Sure, computer keyboard usage is increasingly important. But hey, hello, here I sit typing this, and I took to the computer WAY after I learned to write by hand - and it hasn't done me any harm whatsoever. I am still probably faster than most ordinary people, because I type so much, because this is my primary working tool. But what I write and how I write it... are two different things.

How many of today's grandparents communicate via computer? How many of grammy's emails will a grandchild keep - or be able to read, a few generations of computers down the line - or treasure?

But I have letters from my grandmother which I keep carefully folded away in a box with her photographs, because they are in her language, and in *her handwriting*. I know that those belowed hands touched that paper, wielded the pen that wrote those words, harboured leisurely thoughts and warm memories of me and my parents (to whom she was writing). I can see her sitting at the table, blank sheet of paper in front of her, her lines always going slightly skew on the page,, the rounded shape of her a's and her o's, and I feel the love that she poured on those pages, from her heart, from her eyes, from the half-smile that plays on her face as she writes. If the power goes off forever tomorrow or next week or ten years from now I will still have a box of letters from my grandmother to treasure and re-read, in her own hand. Everything else is smoke and mirrors and electrons.

I wrote my own first attempts at fiction - novels, stories - my poetry, when I was younger - in longhand, in ever-present notebooks which were always with me in some way shape or form. I still have some of those early writings. Some of them were obviously written by the child that I was - and I know this not because of their contents alone (which tell a certain tale) but by the shape and form of my childish handwriting, still unformed, still to morph into the steady written-out scrawl that my handwriting eventually became. And there's another aspect - there are letters of my own, written to my grandparents in cyrillic, and looking at those hnadwritten lines shows me one thing - the latin-alphabet handwriting that I own evolved into its adult form through practice and repetition but I didn't have that much opportunity to use the Cyrillic script and that has stayed oddly childlike, much like it was in the days when I first learned to write, yes, cursive. And that discrepancy defines me; perhaps some astute biographer, if ever one feels the urge to look into my past, will be able to tell the story of my life from the way my handwriting did or did not change according to what language and what alphabet I used to write in. My "cursive" is what makes me... me.

We have notebooks of family recipes passed down from grandmother to mother to me, from an aunt to me, from some random neighbor whose only remaining presence in the recipe is a name in the title (the cake is given HER name) and... her handwriting. There are recipes I recognise the provenance of just by recognising the handwriting in which they have been preserved - and know what the dish was, and how I had liked it, and whether I would ever make it again.

I just... feel deeply sorry for the children who will grow up illiterate in anything other than keyboard.
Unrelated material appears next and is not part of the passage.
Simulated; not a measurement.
{"formula": "GeO2", "space_group": "Fddd", "property": "refractive index and optical absorption", "method": {"name": "r²SCAN by independent particles, moved to HSE06's gap, without excitons, local fields, phonons or spin–orbit coupling", "program": "dft", "known_error": "In our tests on 54 crystals with direct gaps over 1.2 eV, it missed the refractive index measured below the gap by 3% on average, while Abbe numbers were about a quarter too high, and absorption near the edge was often only half the measured."}, "notes": ["The remaining notes are on the crystal's structure and ground state.", "The gap in r²SCAN is typically 20 to 30% too narrow, by our tests."], "values": {"refractive_index_at_long_wavelengths": 1.57, "electronic_permittivity": 2.47, "refractive_index_at_589_nm": 1.59, "refractive_index_at_589_nm_by_polarisation": {"along a": 1.58, "along b": 1.6, "along c": 1.58}, "birefringence_at_long_wavelengths": 0.017, "birefringence_at_589_nm": 0.017, "abbe_number": 51, "onset_of_direct_absorption_at_1_per_μm_eV": 6.01, "onset_above_band_gap_eV": 0.66, "onset_of_direct_absorption_at_10_per_μm_eV": 6.41, "direct_absorption_at_589_nm_per_μm": 0, "efficiency_of_an_ideal_solar_cell_0.5_μm_thick_by_direct_absorption_percent": 0.0}, "measured": ["Measured on GeO2 (P42/mnm): electronic permittivity 4.1 (in the basal plane).", "Measured on GeO2 (amorphous): refractive index 1.6.", "Measured on GeO2 (P3221): refractive index 1.695 (single crystal, at 589 nm, in the basal plane, polarizing microscope).", "Measured on GeO2 (P3121): refractive index 1.735 (at 589 nm, along c, polarizing microscope).", "Measured on GeO2 (amorphous): refractive index 1.607 (at 589 nm).", "Measured on GeO2 (phase not stated): refractive index 2.016 (at 589 nm, cation coordination 6, mean if anisotropic).", "Measured on GeO2 (α-quartz type, P3121): refractive index 1.695 (in the basal plane).", "Measured on GeO2 (hexagonal, P3121): size of the birefringence 0.04."], "structure": {"origin_choice": 2, "cell": {"a": 5.011, "b": 10.126, "c": 15.543}, "sites": [["Ge", "16g", 0.125, 0.125, 0.3126], ["O", "16c", 1, 0, 0], ["O", "16f", 0.125, 0.4465, 0.125]], "relaxed_in": "r²SCAN", "starting_structure": "a calculated one from the Alexandria database"}, "ground_state": {"method": "r²SCAN", "program": "dft", "energy_above_hull_meV_per_atom": 132, "magnetic_order": "none"}, "notes_on_the_results": {"notes": ["Every transition is moved up by 1.23 eV, which makes the least direct gap 5.36 eV, as in HSE06. That is also its band gap.", "The transition across r²SCAN's least direct gap, at Γ, is weak: its Kane energy 2|p|²/m is 0.03 eV, as a mean over polarisations (0.00 along a, 0.08 along b and 0.00 along c). The first transition at that point whose mean Kane energy is 1 eV or more lies 0.66 eV higher.", "Direct absorption that is under 1 per μm, but can still matter in a thick piece, begins at the least direct gap of 5.36 eV.", "The polarisations' onsets lie close together: their spread, from where one reaches 1 per μm to where all do, is 0.08 eV.", "Up to 12 eV, the mean ε₂, smoothed by 0.1 eV, has peaks of 2.0 at 7.7 eV and 3.0 at 11.5 eV.", "The onsets share the error of HSE06's gap. In our tests on crystals other than halides to which it gave 4 to 6 eV, HSE06 missed 14 measured band gaps by 0.4 eV on average, nearly always too narrow, and 28 edges of absorption by as much, either way.", "The remaining notes are on the crystal's structure and ground state.", "The crystal lies 132 meV per atom above another structure of this formula, one from the Materials Project in space group P4_2/mnm."]}, "run_times": {"this_property": ["HSE06 single point with band energies (12 atoms, 24 k-points, bands at 1 k-point): 13 s on 16 vCPUs (Intel Xeon).", "r²SCAN single point with independent-particle optics (12 atoms, 81 k-points, 93 bands, k·p interpolation between the k-points): 41 s on 4 vCPUs (Intel Xeon).", "r²SCAN single point with independent-particle optics (12 atoms, 81 k-points, 1 k-point for the optics, 23 empty bands): 11 s on 4 vCPUs (Intel Xeon).", "Together these used 6.9 vCPU-minutes."]}}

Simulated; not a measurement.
{"formula": "Sr2ZrPt4Ga3", "space_group": "P-4m2", "property": "optical response and colour of a metal", "method": {"name": "r²SCAN", "program": "dft", "known_error": "In our tests on 21 metals, its reflectance near 633 nm missed the measured one by 4 percentage points in the median, but by 19 to 28 in copper, TiN and AuAl₂, and in an earlier test by 38 in VN."}, "notes": ["The spectrum is that of independent particles, without local fields or spin–orbit coupling. The free electrons' damping isn't calculated, but taken as 0.1 eV. The transitions between bands are smeared by 0.1 eV, and their lifetimes, which would smooth peaks and dips, are left out.", "A reflectance is a flat surface's at normal incidence, and the colour is that of its mirror reflection in daylight. They and ε are means over polarisations. The film is free-standing and has that mean ε, and the sunlight is AM1.5G. The sphere is far smaller than the wavelength, and a value for a range is a mean over photon energy.", "The lowest plasmon is taken as the first energy at which ε₁ rises through zero with an ε₂ under 2, or under 5 if that zero is sharp. The strongest peak of energy loss can lie far higher. Over 8 eV ε₁ often grazes zero, so the plasmon can be many eV wide, and another zero could have counted. Its energy hasn't been tested against measurement."], "structure": {"cell": {"a": 4.294, "c": 11.084}, "sites": [["Sr", "2g", 0, 0.5, 0.265], ["Zr", "1a", 0, 0, 0], ["Pt", "1c", 0.5, 0.5, 0.5], ["Pt", "1d", 0, 0, 0.5], ["Pt", "2g", 0, 0.5, 0.8538], ["Ga", "1b", 0.5, 0.5, 0], ["Ga", "2g", 0, 0.5, 0.6231]], "relaxed_in": "r²SCAN", "starting_structure": "a calculated one from the Alexandria database"}, "values": {"unscreened_plasma_energy_of_free_electrons_eV": 3.06, "least_unscreened_plasma_energy_over_polarisations_eV": 1.55, "polarisation_of_plasmon_and_onset": "across c", "lowest_plasmon_eV": 13.21, "interband_onset_eV": null, "reflectance_percent": {"450 nm": 49, "550 nm": 50, "633 nm": 52, "650 nm": 55}, "permittivity_at_633_nm": {"ε1": -5.8, "ε2": 13}, "interband_ε2": {"0.5 eV": 49, "0.75 eV": 48, "1 eV": 32, "1.25 eV": 26, "1.5 eV": 31, "2 eV": 12, "3 eV": 9.2, "5 eV": 6.9}, "plasmonic_quality_−ε1/ε2_at_633_nm": 0.45, "colour_CIELAB": {"L*": 76, "a*": 2, "b*": 1, "C*": 2}, "sunlight_absorbed_by_an_opaque_piece_percent": 43, "daylight_through_a_10_nm_film_percent": 35, "width_of_hyperbolic_range_eV": 0.0, "absorption_of_a_small_sphere_in_water_um2_per_um3": {"400 to 700 nm": 21, "700 to 1350 nm": 6.1}, "mean_interband_ε2_from_800_to_2500_nm": 36}, "ground_state": {"method": "r²SCAN", "program": "dft", "energy_above_hull_meV_per_atom": 46, "magnetic_order": "none"}, "notes_on_the_results": {"notes": ["The free electrons' plasma energy is 3.06 eV (3.6 across c and 1.5 along c). The plasmon is given for light polarised across c, where the crystal conducts best. That polarisation's ε₁ first rises through zero at 1.98 eV, but with an ε₂ of 9.3 that is too damped to count as a plasmon. The lowest zero that is sharp, or has little loss, is the plasmon at 13.21 eV.", "For light polarised across c, the ε₂ of the transitions between bands is already over 1 at 0.3 eV, the lowest energy that is looked at, so no onset is given. A clear window, in which it stays under 1 just above the plasmon, is looked for only where the plasmon lies under 5 eV.", "At 633 nm, by axis, ε is −0.66 + 9.4i across c and −16 + 20i along c. Depending on the polarisation, it reflects 43% across c and 72% along c, a contrast of 29 points.", "The absorption of a small sphere of it in water has no strong, clear peak between 0.5 and 5 eV, but rises to 62 μm² per μm³ by 5 eV. The sphere's plasmon needs ε₁ near −3.5 and a small ε₂.", "From 0.3 eV, the lowest energy that is looked at, to 1.50 eV, ε₁ is negative for one polarisation and positive for another, and that is the widest of several such stretches. But to count as hyperbolic it has to be larger in size than ε₂ in both, and no such range is 0.05 eV wide. Within that stretch it comes nearest at 0.44 eV, where ε is −68 + 81i across c and 38 + 42i along c."]}, "run_times": {"this_property": ["r²SCAN single point with independent-particle optics (10 atoms, 294 k-points, 147-point k-mesh for the optics, 170 bands, k·p interpolation between the k-points): 98 s on 4 vCPUs (AMD EPYC)."]}}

The children who will never lift a fountain pen and feel the flow of ink onto a pristine page. THe children who will never write a letter. The children who will never learn, possibly, how to read a letter that someone still versed in cursive writes to THEM.

Yes, keboards are important. They rule our lives with an iron, er, key. They are here to stay. But dear GOD, why is their presence taken as licence to render our children illiterate in the art of picking up a writing implement and writing something in longhand without having to PRINT it painstakingly letter by letter?
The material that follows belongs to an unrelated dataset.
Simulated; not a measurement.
{"formula": "BiTe2Br4", "space_group": "P-1", "property": "orbital make-up of the electronic states", "method": {"name": "r²SCAN+rVV10, with Löwdin's projections of the states", "program": "our DFT code", "known_error": "In our tests on 61 crystals, our DFT code and VASP agreed within 0.05 eV on a centre and 1 point on a share nine times in ten, but another choice of orbitals often changes a share by 10 to 60% of itself, and typically moves a centre by 0.1 eV, or by 0.3 for an early metal's d and 0.7 for a metal's p."}, "notes": ["Our DFT code projects the states on free atoms' orbitals, made orthogonal by Löwdin's method, and our own script averages over energy, so counts and shares are approximate.", "A shell's centre is the mean energy of the middle 80% of its filled states, over all its element's atoms, and its marks are the means around their 10% and 90% points. Its count includes its share of the bonds, so a formally empty shell has one too.", "Energies are from the valence-band top, and states are counted down to −17 eV. A shell may have gaps between its marks, so its centre is a mean and needn't be a level. Weight in a distant band can pull a mark far out, and the centre too.", "The shares of the highest filled and the lowest empty state are means over any states that are degenerate with them. Those within 0.3 eV can differ, since a flatter band nearby can outweigh that state.", "The rest of the states lies in shells that aren't named, such as most elements' outer s, or in no orbital, as between the atoms.", "These states are calculated without spin–orbit coupling, which would split Bi 6p, Br 4p and Te 5p."], "caution": "The crystal's structure or ground state is in some doubt; see the notes after the results.", "structure": {"cell": {"a": 7.179, "b": 7.677, "c": 9.169, "alpha": 93.23, "beta": 102.15, "gamma": 93.12}, "sites": [["Bi", "2i", 0.2156, 0.4068, 0.3854], ["Te", "2i", 0.2676, 0.8679, 0.0112], ["Te", "2i", 0.3878, 0.0459, 0.7999], ["Br", "2i", 0.0556, 0.0654, 0.3215], ["Br", "2i", 0.1337, 0.4452, 0.7052], ["Br", "2i", 0.2966, 0.4149, 0.113], ["Br", "2i", 0.4288, 0.7533, 0.4629]], "relaxed_in": "r²SCAN+rVV10", "starting_structure": "a calculated one from the Materials Project"}, "values": {"filled_shells": {"Bi 6s": {"electrons_per_atom": 2.0, "centre_eV": -9.54, "lower_mark_eV": -13.1, "upper_mark_eV": -3.0}, "Bi 6p": {"electrons_per_atom": 2.0, "centre_eV": null, "lower_mark_eV": null, "upper_mark_eV": -2.2}, "Te 5s": {"electrons_per_atom": 1.9, "centre_eV": -10.59, "lower_mark_eV": -13.2, "upper_mark_eV": -6.1}, "Te 5p": {"electrons_per_atom": 3.7, "centre_eV": -2.33, "lower_mark_eV": null, "upper_mark_eV": -0.2}, "Br 4p": {"electrons_per_atom": 5.4, "centre_eV": -1.65, "lower_mark_eV": -3.5, "upper_mark_eV": -0.5}}, "shares_within_0.3_eV_of_the_valence_band_top_percent": {"Te 5p": 51, "Br 4p": 44, "Bi 6s": 3, "Bi 6p": 1, "the rest": 1}, "shares_within_0.3_eV_of_the_conduction_band_bottom_percent": {"Te 5p": 90, "Br 4p": 7, "Bi 6p": 2, "the rest": 1}, "shares_of_the_highest_filled_state_percent": {"Te 5p": 69, "Br 4p": 29, "Bi 6p": 1, "the rest": 1}, "shares_of_the_lowest_empty_state_percent": {"Te 5p": 92, "Br 4p": 5, "Bi 6p": 1, "the rest": 1}}, "ground_state": {"method": "r²SCAN+rVV10", "program": "our DFT code", "energy_above_hull_meV_per_atom": 18, "magnetic_order": "none"}, "notes_on_the_results": {"notes": ["Part of Bi 6p lies far down, among the s bands, which pull its lower mark down to −12.9 eV, and can pull its centre too, which comes out at −4.07 eV, so neither is given as a value.", "Part of Te 5p lies far down, among the s bands, which pull its lower mark down to −6.1 eV, so that isn't given as a value.", "The remaining notes are on the crystal's structure and ground state.", "Spin–orbit coupling narrows the gap in r²SCAN+rVV10 little, if at all. In our tests on such compounds of Pb, Bi or Po, that gap was typically 20 to 30% narrower than HSE06's, which may itself be too wide."]}, "run_times": {"this_property": ["Our DFT code, r²SCAN+rVV10 single point with density of states (14 atoms, 48 k-points, 448-point k-mesh for the density of states): 74 s on 16 vCPUs (AMD EPYC)."]}}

I hope that the parents of the children who will no longer be taught to write at their schools take it upon themselves to teach their own progeny what seems to be the vanishing art of writing in longhand. Who knows where civilisation is headed or how long it will last? Why is it considered "passe" to know how to... WRITE A SENTENCE IN YOUR OWN HAND?

I'll go caress the fountain pen I inherited from my grandfather, look again upon those treasured letters from my grandmother, remember them both through those simple things, know that the memories cannot simply vanish at the stroke of a keyboard or a change in computer generations rendering earlier communications unreadable. What I have, I can never lose to the vagaries of technology.

Children of the world... stay human. Learn to WRITE.